No, we have nothing like that over here.


Instead, we have televised songfests in which over a hundred singers — be they of the enka or pop, hip-hop or rock persuasion — don a team color and duke it out for red or white group supremacy. Such a mega-TV event goes a long way toward reproducing national culture (while reinforcing national solidarity). Then, as that show ends, and the gong at the local temple tolls midnight, we in ReDotPopland begin feverishly slurping buckwheat noodles — don’t ask me why, probably because they’ve done it that way since Goddess Izanami said to God Izanagi: “I have a hole, and you have a pole, so let’s join them” (and the Japanese Islands were born) — and the simultaneous ingestion causes a din great enough to ensure that no one on the block will fall asleep before the collective eat is complete.
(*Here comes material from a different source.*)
[2.081, 10.299, 1.007], [0.0, 5.885, 5.037], [0.0, 7.356, 7.052], [2.081, 8.828, 7.052], [2.081, 10.299, 5.037], [4.161, 0.0, 1.007], [4.161, 1.471, 3.022], [6.242, 2.942, 3.022], [6.242, 4.414, 1.007], [4.161, 0.0, 5.037], [4.161, 1.471, 7.052], [6.242, 2.942, 7.052], [6.242, 4.414, 5.037], [4.161, 5.885, 1.007], [4.161, 7.356, 3.022], [6.242, 8.828, 3.022], [6.242, 10.299, 1.007], [4.161, 5.885, 5.037], [4.161, 7.356, 7.052], [6.242, 8.828, 7.052], [6.242, 10.299, 5.037]]}, "structure_after_relaxing": {"cell_A": [[8.323, 0.0, 0.0], [0.0, 11.77, 0.0], [0.0, 0.0, 7.996]], "symbols": ["Cd", "S", "Cd", "S", "Cd", "S", "Mg", "S", "Cd", "S", "Cd", "S", "Cd", "S", "Cd", "S", "Cd", "S", "Mg", "S", "Mg", "S", "Mg", "S", "Mg", "S", "Cd", "S", "Mg", "S", "Mg", "S"], "positions_A": [[-0.015, 0.006, 0.984], [-0.05, 1.561, 3.004], [2.12, 2.925, 2.995], [2.14, 4.432, 0.931], [-0.027, -0.013, 5.019], [-0.003, 1.619, 6.994], [2.093, 2.936, 6.976], [2.138, 4.446, 5.05], [-0.024, 5.804, 0.985], [-0.006, 7.358, 3.005], [2.107, 8.784, 3.021], [2.09, 10.336, 1.004], [-0.024, 5.806, 5.017], [-0.047, 7.413, 6.996], [2.117, 8.774, 6.989], [2.136, 10.386, 5.007], [4.187, 0.017, 0.979], [4.242, 1.489, 3.057], [6.236, 2.95, 2.999], [6.166, 4.376, 0.99], [4.165, 0.025, 5.025], [4.16, 1.561, 6.942], [6.227, 2.941, 6.98], [6.169, 4.39, 4.995], [4.165, 5.853, 0.975], [4.157, 7.252, 3.001], [6.206, 8.796, 3.017], [6.243, 10.27, 0.939], [4.165, 5.854, 5.024], [4.235, 7.322, 6.997], [6.237, 8.786, 6.982], [6.166, 10.326, 5.065]]}}, "second_layer": {"material": "In0.125Ga0.875As0.75Sb0.25", "cell": "one special quasirandom structure of 32 atoms", "unstrained_a_by_Vegards_law_A": 5.819, "mean_strain_in_plane_percent": 1.13, "strain_along_growth_axis_percent": -0.41, "mean_tensile_stress_in_plane_GPa": 1.6, "mean_bond_lengths_A": {"Ga–As": 2.488, "Ga–Sb": 2.624, "In–As": 2.622, "In–Sb": 2.736}, "band_gap_eV": {"HSE06": 0.6, "HSE06 with spin–orbit coupling": 0.49}, "HSE06_valleys_above_conduction_edge_eV": {"Γ": [0.0], "L": [0.54, 0.54, 0.68, 0.7], "X": [1.18, 1.18, 1.06], "Δ": [1.11, 1.1, 1.07]}, "splitting_of_top_two_valence_bands_from_its_parents_under_this_strain_eV": 0.089, "small_cells_own_highest_level_above_the_valence_edge_eV": 0.026, "structure_before_relaxing": {"cell_A": [[8.323, 0.0, 0.0], [0.0, 11.77, 0.0], [0.0, 0.0, 8.174]], "symbols": ["Ga", "As", "In", "As", "In", "As", "Ga", "As", "Ga", "As", "Ga", "As", "Ga", "As", "Ga", "Sb", "Ga", "As", "Ga", "As", "Ga", "As", "Ga", "Sb", "Ga", "Sb", "Ga", "As", "Ga", "As", "Ga", "Sb"], "positions_A": [[0.0, 0.0, 1.022], [0.0, 1.471, 3.065], [2.081, 2.942, 3.065], [2.081, 4.414, 1.022], [0.0, 0.0, 5.109], [0.0, 1.471, 7.152], [2.081, 2.942, 7.152], [2.081, 4.414, 5.109], [0.0, 5.885, 1.022], [0.0, 7.356, 3.065], [2.081, 8.828, 3.065], [2.081, 10.299, 1.022], [0.0, 5.885, 5.109], [0.0, 7.356, 7.152], [2.081, 8.828, 7.152], [2.081, 10.299, 5.109], [4.161, 0.0, 1.022], [4.161, 1.471, 3.065], [6.242, 2.942, 3.065], [6.242, 4.414, 1.022], [4.161, 0.0, 5.109], [4.161, 1.471, 7.152], [6.242, 2.942, 7.152], [6.242, 4.414, 5.109], [4.161, 5.885, 1.022], [4.161, 7.356, 3.065], [6.242, 8.828, 3.065], [6.242, 10.299, 1.022], [4.161, 5.885, 5.109], [4.161, 7.356, 7.152], [6.242, 8.828, 7.152], [6.242, 10.299, 5.109]]}, "structure_after_relaxing": {"cell_A": [[8.323, 0.0, 0.0], [0.0, 11.77,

And then, after we slumber, we again awake to more in the way of ritual intake. Come New Year’s morning we gobble gooey, unmasticatable rice cake (omochi) that floats in a brownish bath of chicken broth. And if we successfully negotiate that rite, there are January second newspapers to be read, reporting the number of “mochi fatalities”: death due to those gooey globs clogging the windpipes of the elderly, the brazen, the foolish, or the simply unfortunate. For the following week, we Japanese will repeat the tales of “asphyxiates by reason of rice cake” with a mix of disbelief, relief, and glee — acting as if we’d mooned the devil and lived to tell the tale.


Meanwhile, back on January first: for those who survived the sundry rituals and are not inclined to snooze the day away, there are nationally-televised team marathons — just in case one might be craving some sports-related diversion. The runners are decked out in shorts, flimsy tank tops, and thick woolen gloves; their breath escaping in thick clouds of frost every second stride. The spectacle giving those of us ensconced in the warmth of our homes another reason to feel that we’ve managed to moon the devil.


No, the US (or anywhere else you may have been closing down 2004) has nothing like this in the way of New Year’s fete.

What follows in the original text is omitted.